Spot on! as the Brits say. But the fact that "it's become about Mary" is precisely due to lack of good teaching, which we see in this thread: folks objecting to calling Mary "Theotokos" are unwittingly coming up with most of the classical christological heresies. If one starts with Christ (as one ought) and holds rightly that Jesus is fully God, existing from before the ages, and fully Man, born of the Virgin, yet is one Christ, one person, not a divine person united to a human person, but one person subsisting in two natures, the title is a simply natural and correct expression of the truth of who Jesus Christ is. If one starts with some preconceived notion of the nature of motherhood and dwells on it, rather than on who Christ is, or starts with an erroneous conception of Christ, the title seems blasphemous or absurd.
And indeed the Holy Spirit does take care of details. . ."lead[s] into all truth" as Our Lord put it.
However, most of what is going on here has to do with disagreements about how the Holy Spirit takes care of details. Those of us (whether Orthodox or Latin) who understand Scripture in the context of Holy Tradition, knowing that Jesus Christ is the same yesterday, today and always, see the Holy Spirit taking care of details throughout the history of the Church, and refer to that experience -- the promise that the Holy Spirit would lead us into all truth applied as much to the bishops who gathered in the Ecumenical Councils, to those we call the Fathers of the Church and to all the other saints down the ages as it does to us today. We can point to the first time erroneous ideas about Christ, which still come up, gained sufficient currency that the Church, led by the Holy Spirit, was obliged to act to ensure "good teaching", by issuing a condemnation of the wrong idea. Most prominently, when the wrong idea (heresy) roiled the whole Church, it was the Ecumenical Councils that issued these condemnations. Even peasants in traditionally Orthodox countries, with no theological training know that ours is the "Church of the Seven Councils" and have some idea about what the Councils taught, so this isn't a matter for learned theologian only. Orthodox hymnography -- from which pious peasants learn such things -- refers to the Fathers of the Ecumenical Councils as "the Harps of the Spirit".
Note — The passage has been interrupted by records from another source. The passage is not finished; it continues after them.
Relaxed structures: amorphous B40H31N29 at 2.009 g/cm³

A learned potential made each cell by melting and quenching, and DFT then relaxed it at 0 K.

A cell of the glass, at a fixed density (B51H40N37), relaxed in r2SCAN+rVV10:
128
Lattice="9.7166 0 0 0 9.7166 0 0 0 9.7166" pbc="T T T"
H 0.518 4.178 0.014
B 8.843 5.864 0.045
B 5.194 5.698 0.135
N 3.51 8.296 0.118
B 8.313 2.515 0.221
N 9.242 1.424 0.3
H 1.989 3.048 0.34
N 5.994 4.368 0.258
H 2.454 5.498 0.332
B 2.25 9.348 0.41
H 5.243 3.705 0.541
N 8.034 9.064 0.605
H 4.872 1.959 0.666
H 1.243 8.481 0.659
N 9.352 6.886 0.786
B 1.103 7.121 0.873
B 8.532 0.527 1.165
N 5.05 6.518 1.302
H 7.209 7.113 1.255
B 3.951 7.47 1.323
B 8.185 7.774 1.344
B 2.43 2.59 1.365
N 7.867 3.145 1.437
B 6.939 4.245 1.452
B 4.066 1.997 1.55
B 2.661 0.816 1.66
H 3.903 4.592 1.919
H 0.711 4.806 1.991
B 3.599 3.519 2.315
H 0.298 1.677 2.367
B 1.737 7.339 2.406
B 1.441 1.759 2.521
N 6.691 5.064 2.548
B 5.552 5.955 2.548
N 3.167 7.446 2.499
H 7.027 0.837 2.578
N 8.049 0.97 2.562
B 8.267 2.49 2.678
H 4.839 9.585 2.724
B 4.064 0.773 2.795
B 1.992 3.344 2.898
N 1.057 4.551 2.917
N 8.326 8.088 2.943
B 4.619 2.403 3.207
H 1.575 5.384 3.219
H 7.377 7.873 3.251
B 2.439 0.632 3.403
H 5.763 2.64 3.437
H 0.142 9.673 3.422
B 9.239 7.048 3.518
B 8.685 9.55 3.534
N 0.956 7.364 3.612
B 3.761 7.043 3.75
N 8.621 3.303 3.775
B 9.539 4.533 3.825
B 7.43 5.094 3.82
N 8.757 5.767 3.846
N 4.979 6.298 3.787
H 2.009 9.359 3.838
B 3.302 3.248 4.062
B 1.919 2.132 4.169
H 5.53 8.727 4.278
B 3.594 1.525 4.36
H 3.473 4.133 4.84
B 1.699 7.857 4.787
N 3.046 7.343 4.926
H 0.23 1.184 4.96
H 0.331 4.289 5.023
H 6.098 1.322 5.112
B 9.209 3.129 5.107
N 6.669 4.961 5.057
B 5.427 5.743 5.053
H 6.871 7.48 5.146
B 6.354 8.546 5.11
B 8.007 9.394 5.086
N 0.697 2.074 5.229
H 3.977 1.091 5.392
B 6.627 0.419 5.639
H 7.866 0.708 5.949
N 1.155 8.521 5.936
H 8.467 8.628 5.883
H 0.157 8.68 5.854
B 7.136 4.294 6.223
N 4.673 6.03 6.227
B 3.601 6.979 6.204
N 8.33 3.399 6.288
N 5.941 9.104 6.525
H 2.232 5.255 6.586
H 4.939 9.239 6.639
B 1.028 1.876 6.688
H 5.598 2.23 6.686
H 0.908 4.36 6.774
B 1.493 7.701 7.072
N 2.342 2.056 7.215
N 1.776 4.619 7.248
B 2.794 3.425 7.343
B 5.321 3.121 7.42
N 6.271 4.432 7.413
H 9.287 6.863 7.358
N 2.891 7.401 7.39
B 8.554 2.632 7.495
N 4.076 3.845 7.501
B 4.816 5.216 7.462
H 6.941 7.22 7.515
N 9.672 1.706 7.613
N 0.537 6.829 7.654
B 6.618 8.362 7.677
H 4.753 1.038 7.851
H 7.726 8.971 7.965
B 2.682 0.964 8.141
N 4.044 0.512 8.347
B 1.119 5.695 8.393
H 9.184 4.287 8.506
H 5.686 2.65 8.586
N 7.852 3.007 8.691
B 6.571 3.722 8.667
N 4.498 6.022 8.709
B 3.283 6.948 8.742
N 1.632 0.348 8.906
H 6.953 0.831 8.923
B 0.368 1.077 8.883
N 5.864 8.586 9.037
N 0.063 4.855 9.109
B 4.483 9.101 9.084
B 7.153 9.408 9.207
H 7.71 5.747 9.447
N 2.022 6.258 9.512
H 5.951 7.758 9.624

A cell of the glass, at a fixed density (B52H40N38), relaxed in r2SCAN+rVV10:
130
Lattice="9.7885 0 0 0 9.7885 0 0 0 9.7885" pbc="T T T"
B 2.236 2.185 0.08
B 4.537 1.66 0.206
B 9.738 8.892 0.209
B 5.017 3.936 0.323
H 7.205 7.132 0.273
B 3.258 9.267 0.3
B 5.692 9.48 0.285
H 7.797 9.719 0.306
B 3.184 7.14 0.38
H 5.696 8.162 0.435
N 9.597 0.481 0.51
N 5.734 2.55 0.467
N 6.953 0.424 0.622
N 4.441 0.331 0.654
H 4.123 6.399 0.757
B 0.656 6.595 0.761
H 7.135 4.757 0.899
H 9.709 3.216 0.998
N 0.518 8.018 1.135
N 4.099 4.25 1.366
N 2.364 2.3 1.522
H 5.974 2.464 1.467
N 2.929 8.256 1.464
B 9.703 1.117 1.84
B 9.679 4.026 1.857
B 0.355 5.546 1.948
H 1.207 4.547 2.012
B 3.998 5.655 1.976
B 7.213 0.818 2.118
B 3.262 3.302 2.122
B 1.578 8.149 2.091
H 7.022 5.586 2.183
H 3.695 8.163 2.151
H 6.897 8.529 2.283
B 1.399 1.671 2.418
H 2.886 5.866 2.376
N 8.454 1.442 2.459
H 4.889 0.908 2.902
N 6.636 6.096 2.975
B 5.089 6.489 2.983
N 9.173 3.687 3.175
B 6.089 0.968 3.293
N 9.779 5.972 3.348
H 7.293 6.788 3.329
B 6.636 8.994 3.368
B 8.457 2.524 3.474
N 1.497 7.946 3.478
N 3.295 3.354 3.555
N 1.713 1.534 3.811
H 3.988 3.991 3.928
H 5.795 4.129 3.897
B 5.151 9.673 3.898
B 9.158 4.866 3.993
B 5.843 5.293 3.978
B 5.142 7.933 3.982
H 2.378 8.098 3.951
B 0.599 6.983 4.104
H 7.561 8.885 4.121
H 9.642 0.268 4.158
B 2.79 2.324 4.389
B 0.882 0.663 4.614
B 6.355 1.988 4.618
N 4.178 9.001 4.57
N 7.68 2.619 4.662
H 5.426 2.697 4.773
B 4.95 6.49 4.794
H 6.057 5.805 5.172
N 8.606 4.93 5.338
B 7.852 3.687 5.611
N 0.405 6.961 5.555
B 3.352 9.057 5.714
H 8.224 9.29 5.718
H 6.284 1.291 5.923
B 3.445 1.759 5.872
B 3.782 6.585 5.981
H 1.884 5.27 6.145
B 9.244 5.996 6.146
N 2.81 7.718 6.146
B 1.375 0.494 6.188
H 5.931 8.633 6.151
N 2.95 0.501 6.345
H 4.605 3.442 6.274
B 1.363 7.795 6.265
N 8.123 8.79 6.601
H 0.918 1.505 6.704
N 4.542 2.552 6.778
B 6.823 8.271 6.814
B 6.062 2.074 6.927
N 7.141 3.238 6.903
B 2.684 4.811 6.899
H 8.611 1.48 7.032
H 6.723 6.919 6.999
N 3.864 5.613 7.146
N 0.871 9.025 7.054
N 9.646 3.464 7.316
N 2.411 3.512 7.441
B 8.468 2.566 7.535
H 6.86 4.003 7.519
B 9.229 8.798 7.487
H 4.619 9.651 7.465
N 9.16 5.972 7.602
B 1.103 2.934 7.806
B 3.564 2.786 7.897
H 1.423 9.119 7.913
B 5.044 5.696 8.041
B 9.556 4.692 8.079
B 5.523 0.027 8.204
N 6.243 1.212 8.152
B 6.232 7.017 8.158
H 3.337 8.036 8.175
H 1.777 6.558 8.668
B 8.789 6.859 8.765
N 9.09 8.333 8.814
H 7.737 4.484 8.882
B 5.289 8.253 8.908
N 1.052 2.16 9.045
N 8.26 2.311 9.123
N 5.469 4.807 9.069
N 3.77 8.102 9.099
N 3.522 2.255 9.179
H 0.219 4.639 9.185
N 7.306 6.569 9.219
B 6.891 1.678 9.423
B 9.576 1.642 9.477
B 6.949 5.102 9.54
H 8.307 3.233 9.57
H 2.278 0.022 9.67
H 2.181 5.354 9.685
N 1.958 6.352 9.655
H 9.406 6.32 9.764

A cell of the glass, at a fixed density (B51H40N37), relaxed in r2SCAN+rVV10:
128
Lattice="9.7166 0 0 0 9.7166 0 0 0 9.7166" pbc="T T T"
H 1.395 2.52 0.097
N 6.953 7.718 0.124
N 5.542 5.705 0.319
B 9.202 4.353 0.448
H 2.834 6.677 0.356
N 9.359 8.293 0.375
H 3.461 2.885 0.647
N 5.547 1.963 0.713
B 5.7 7.082 0.676
N 7.598 0.401 0.823
N 3.287 7.482 0.788
B 6.445 3.276 0.904
H 8.37 5.121 0.864
B 7.854 8.651 1.026
B 0.805 2.292 1.114
B 2.232 0.298 1.248
B 5.726 4.715 1.293
B 4.199 2.268 1.38
N 9.498 3.218 1.42
B 0.291 7.829 1.499
H 4.313 0.224 1.558
B 6.607 1.225 1.596
H 3.421 4.863 1.626
H 1.143 5.59 1.649
B 2.344 8.344 1.601
N 3.565 0.873 1.786
N 1.074 1.096 1.868
H 1.458 7.481 1.908
H 5.293 8.641 1.999
N 5.286 7.62 2.117
N 7.164 2.674 2.161
B 3.784 7.096 2.193
B 8.591 2.653 2.383
H 4.376 2.863 2.414
H 5.677 5.064 2.445
N 7.738 7.989 2.409
H 6.134 0.575 2.501
B 3.068 5.535 2.576
N 1.548 5.581 2.578
B 8.968 7.291 2.68
H 3.423 0.814 2.8
H 2.953 8.129 2.797
B 6.556 7.421 2.949
H 6.598 2.836 2.986
B 0.349 0.818 3.118
H 1.88 2.467 3.252
N 9.023 1.796 3.506
H 4.242 4.142 3.633
B 0.646 5.495 3.65
N 9.04 6.156 3.58
H 4.947 0.377 3.697
N 3.524 4.813 3.909
N 0.491 9.328 3.979
H 5.254 2.458 4.132
N 6.654 6.555 4.075
N 2.255 2.635 4.174
B 7.83 5.759 4.229
H 7.225 0.461 4.309
H 9.301 8.987 4.284
H 3.955 5.484 4.539
N 5.08 0.008 4.627
H 5.809 6.278 4.552
B 8.263 1.748 4.748
B 2.404 4.027 4.676
N 2.679 0.195 4.807
N 1.094 4.801 4.837
B 7.651 4.214 4.873
B 1.588 8.982 4.86
B 2.703 1.654 5.057
N 7.277 2.957 5.063
B 6.396 9.708 5.076
B 5.742 2.742 5.175
H 4.47 7.375 5.385
B 3.925 9.653 5.493
H 2.889 3.863 5.844
N 1.632 7.811 5.813
H 2.953 5.82 5.904
N 8.718 1.093 5.989
B 0.456 4.765 6.07
H 0.366 2.891 6.168
N 4.967 2.923 6.306
H 9.043 5.135 6.284
B 2.715 6.872 6.349
B 3.465 2.536 6.388
N 6.789 9.287 6.361
B 0.171 1.757 6.473
B 4.534 7.464 6.589
B 8.013 0.141 6.828
H 8.675 7.684 6.833
H 6.958 6.669 6.871
B 0.98 7.416 7.038
H 1.064 4.481 7.066
B 4.062 9.187 7.057
H 4.097 5.206 7.176
B 5.759 8.592 7.236
N 1.041 1.067 7.318
H 0.771 0.1 7.413
H 7.189 4.557 7.358
B 5.906 6.835 7.474
H 7.238 1.905 7.571
B 5.29 3.536 7.612
N 9.385 7.55 7.554
N 2.835 2.669 7.811
N 2.032 6.716 7.833
B 3.331 7.658 7.892
N 4.282 4.611 7.991
N 6.564 4.243 8.098
B 2.043 1.532 8.207
N 8.41 9.613 8.233
B 2.939 4.038 8.311
H 4.973 2.539 8.432
N 7.118 1.908 8.584
B 1.711 5.251 8.581
B 5.613 5.476 8.556
B 3.352 9.282 8.562
B 5.011 9.639 8.588
B 9.118 8.465 8.663
B 5.882 8.057 8.842
B 5.62 1.516 9.012
H 8.558 3.676 9.04
B 7.802 0.752 9.192
B 7.298 3.358 9.153
H 0.032 6.088 9.241
H 1.375 9.592 9.171
N 2.257 0.385 9.283
N 0.538 5.218 9.399
B 4.212 8.042 9.385
H 7.525 6.945 9.506

A cell of the glass, at a fixed density (B52H40N38), relaxed in r2SCAN+rVV10:
130
Lattice="9.7885 0 0 0 9.7885 0 0 0 9.7885" pbc="T T T"
H 3.952 2.344 0.011
B 6.605 8.147 0.081
N 3.865 6.772 0.226
N 1.78 8.879 0.21
B 1.311 4.005 0.264
N 9.448 0.454 0.398
N 4.225 9.586 0.401
B 2.657 6.074 0.452
B 6.955 2.695 0.597
N 8.398 2.832 0.633
N 5.956 1.59 0.672
B 9.717 2.001 0.715
H 4.055 7.565 0.822
H 6.418 3.737 0.856
B 8.763 4.141 1.118
H 3.825 0.237 1.228
N 0.369 4.517 1.218
N 1.591 6.641 1.211
B 1.243 8.03 1.233
N 6.977 7.939 1.434
H 7.351 0.538 1.481
H 7.947 4.933 1.494
H 6.876 6.949 1.627
B 5.189 1.891 1.849
B 9.322 0.023 1.869
H 4.001 2.108 1.861
B 0.702 5.762 1.862
N 0.109 8.45 2.053
H 5.335 6.241 2.234
H 1.83 1.697 2.329
N 7.847 0.29 2.353
B 0.618 1.817 2.354
H 5.188 9.278 2.492
H 2.985 7.907 2.561
H 7.955 2.577 2.743
B 7.167 8.714 2.681
H 0.373 0.619 2.752
B 9.343 7.531 2.95
H 3.077 4.721 2.96
N 0.017 6.189 3.049
N 5.916 1.926 3.053
B 7.355 1.466 3.273
B 4.885 6.443 3.307
N 5.76 9.054 3.31
B 3.394 7.398 3.55
H 0.602 3.515 3.59
N 0.167 2.592 3.698
N 8.095 7.88 3.707
B 5.393 2.978 3.842
B 3.554 5.478 3.76
H 5.76 0.118 3.867
B 8.426 2.769 3.924
H 4.205 3.014 3.934
B 5.003 7.989 4.073
B 7.54 4.154 4.348
H 2.722 2.366 4.39
N 6.116 4.087 4.376
B 9.697 5.596 4.355
B 7.462 6.723 4.439
H 2.246 0.81 4.498
N 7.771 1.592 4.63
B 5.149 5.237 4.579
N 8.247 5.479 4.79
B 5.893 6.756 4.754
H 3.66 9.699 4.934
N 2.18 1.718 4.972
B 2.305 6.063 4.952
B 2.27 7.684 4.97
H 1.269 8.327 5.006
B 3.659 8.507 4.967
B 0.674 2.094 5.084
B 8.055 8.505 5.115
N 0.995 5.333 5.186
H 7.129 9.193 5.298
B 3.691 5.184 5.469
B 8.302 0.989 5.803
H 0.67 3.165 5.823
H 8.196 5.435 5.823
B 5.017 7.803 5.827
N 9.764 1.021 5.873
H 9.706 7.555 5.916
H 4.472 2.77 5.98
H 3.402 4.163 5.986
H 4.758 1.156 6.087
B 5.007 6.117 6.089
N 8.849 8.061 6.137
B 3.409 6.924 6.225
B 2.743 1.645 6.374
N 4.217 1.924 6.502
B 0.926 4.639 6.494
H 5.537 8.544 6.599
H 9.148 2.616 6.835
N 7.368 0.843 6.989
H 1.92 4.247 7.013
H 5.611 5.713 6.989
B 0.667 0.609 7.086
N 8.316 3.043 7.204
H 3.028 7.023 7.341
N 1.91 1.398 7.428
B 7.181 2.213 7.401
N 9.645 5.048 7.428
B 8.427 4.357 7.661
B 8.696 8.459 7.656
H 1.071 6.899 7.893
B 7.378 9.505 7.905
B 4.741 2.074 7.98
N 6.02 2.838 7.973
B 0.008 6.366 7.983
N 0.237 9.377 7.951
H 3.298 8.895 8.231
H 4.906 0.899 8.301
N 7.31 4.959 8.288
B 6.074 4.209 8.393
N 8.661 7.096 8.451
H 0.352 2.968 8.618
B 7.414 6.357 8.62
B 2.203 1.895 8.841
N 3.612 2.66 8.881
N 4.874 4.835 8.919
B 3.662 4.138 9.121
N 6.579 9.404 9.111
N 6.229 6.92 9.187
B 0.647 9.471 9.327
N 0.951 2.709 9.41
B 5.008 6.212 9.353
B 3.133 9.012 9.403
B 5.504 0.433 9.688
H 8.541 0.361 9.708
H 2.334 1.079 9.665
N 2.52 4.707 9.766

A cell of the glass, at a fixed density (B51H39N36), relaxed in r2SCAN+rVV10:
126
Lattice="9.6726 0 0 0 9.6726 0 0 0 9.6726" pbc="T T T"
N 6.769 1.01 0.039
N 9.099 7.11 0.21
H 3.845 7.397 0.215
B 8.639 8.498 0.222
N 4.193 1.484 0.334
B 9.622 4.271 0.343
H 6.16 8.229 0.441
N 0.163 2.867 0.513
B 5.281 0.489 0.609
H 3.371 1.183 0.861
H 4.68 4.724 1.01
B 7.578 0.815 1.271
N 8.877 4.957 1.382
B 8.877 6.377 1.445
H 6.59 7.026 1.397
B 4.035 7.184 1.399
N 8.348 9.265 1.376
H 0.767 0.433 1.464
H 2.009 5.754 1.506
H 2.237 8.705 1.484
B 0.814 2.51 1.791
B 4.552 5.585 1.807
N 5.31 0.091 2.121
N 1.089 1.159 2.076
B 5.625 6.889 2.067
H 1.313 4.481 2.233
B 2.902 8.064 2.231
B 2.809 6.186 2.272
N 7.248 1.649 2.414
N 1.333 3.545 2.608
B 8.632 4.232 2.6
N 8.698 7.141 2.625
B 8.608 8.573 2.649
H 4.073 3.013 2.683
B 4.668 8.493 2.675
H 1.621 0.797 2.85
B 5.956 1.102 2.926
B 7.939 2.737 3.053
B 5.546 5.618 3.182
H 6.372 4.789 3.324
B 3.956 5.015 3.347
N 3.783 3.49 3.543
B 2.048 7.283 3.53
H 0.912 7.467 3.623
B 2.229 3.39 3.731
N 8.654 5.008 3.811
B 5.708 7.285 3.755
H 8.84 0.556 3.905
B 8.706 6.416 3.86
B 3.098 8.616 3.856
N 8.778 9.223 3.891
H 2.144 2.115 3.958
B 2.68 5.741 4.106
H 2.683 0.022 4.171
N 5.528 1.746 4.162
H 6.764 7.572 4.18
N 7.787 2.911 4.529
B 4.488 6.186 4.641
B 4.441 2.697 4.731
B 4.552 7.994 4.731
B 6.478 2.546 4.87
B 8.279 4.253 4.947
B 2.99 7.261 4.899
B 1.889 4.507 5.108
N 8.79 7.074 5.137
B 9.012 8.52 5.107
B 1.951 2.56 5.19
H 5.062 0.772 5.412
H 9.568 2.014 5.397
H 0.781 4.761 5.428
N 0.839 1.737 5.648
H 5.666 4.424 5.553
N 5.538 3.415 5.671
H 4.806 5.768 5.717
N 3.322 2.263 5.793
H 1.218 7.331 6.019
H 2.618 4.569 6.071
B 0.974 0.452 6.187
H 7.111 0.61 6.174
N 8.291 4.861 6.254
B 8.776 6.24 6.303
N 2.203 7.238 6.256
B 4.989 8.613 6.277
N 9.55 9.166 6.272
N 4.88 0.458 6.37
H 3.382 3.033 6.463
H 6.28 8.484 6.511
H 5.374 3.26 6.677
H 2.377 6.318 6.681
N 2.297 0.032 6.842
B 3.548 1.063 6.785
B 6.272 0.212 6.949
B 2.877 8.338 6.97
H 8.34 2.878 7.439
B 8.06 4.045 7.446
N 9.212 6.909 7.546
N 4.152 8.054 7.468
B 9.33 8.462 7.517
H 3.627 1.503 7.875
H 0.778 8.651 8.239
B 1.686 9.63 8.332
N 7.387 4.606 8.539
B 4.482 5.046 8.541
N 3.107 5.368 8.481
N 8.131 8.754 8.545
N 4.77 3.607 8.598
B 6.829 5.988 8.595
N 5.442 6.183 8.587
H 2.863 6.339 8.59
B 8.074 7.126 8.581
B 4.935 7.621 8.592
B 6.744 9.571 8.558
N 0.859 1.084 8.723
H 5.748 3.405 8.72
B 0.457 6.435 8.815
H 1.461 7.085 8.819
H 9.548 0.893 8.861
B 2.062 4.473 8.856
N 0.706 4.993 9.031
N 2.406 3.087 9.116
H 2.448 9.125 9.106
B 3.812 2.635 9.168
B 1.187 2.315 9.289
N 5.679 8.708 9.348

Others on the thread and out in the world (esp. those who use "Bible" or "biblical" as an adjective to describe their faith) fancy somehow that they with their Bible are going to be lead by the Spirit into all truth, then come different conclusions from those to whom that same promise applied in ages past (notably the bishops who gathered in the Ecumenical Councils), indeed different conclusions from the consensus of those to whom that promise applied down the ages, and deprecate the teaching of the ancient and undivided Church as "RC tradition". And, as we've seen on this thread, as often as not, such folk end up preaching one of the classical christological heresies, be it the coarse monophysitism of Apollinarius in which God assumed only a human body, not our complete nature (excepting sin), a version of the "adoptionism" of Paul of Samosata, or Nestorianism with God the Word somehow distinguished from the One Born of the Virgin.
For what does Mary need titles for anyway.
If people wanted to distinguish her form other Mary’s found in Scripture, all they’d have to do is say, *Mary, Jesus’ mother* and I’m pretty sure anyone reading the Bible would have a pretty good idea of who was being talked about.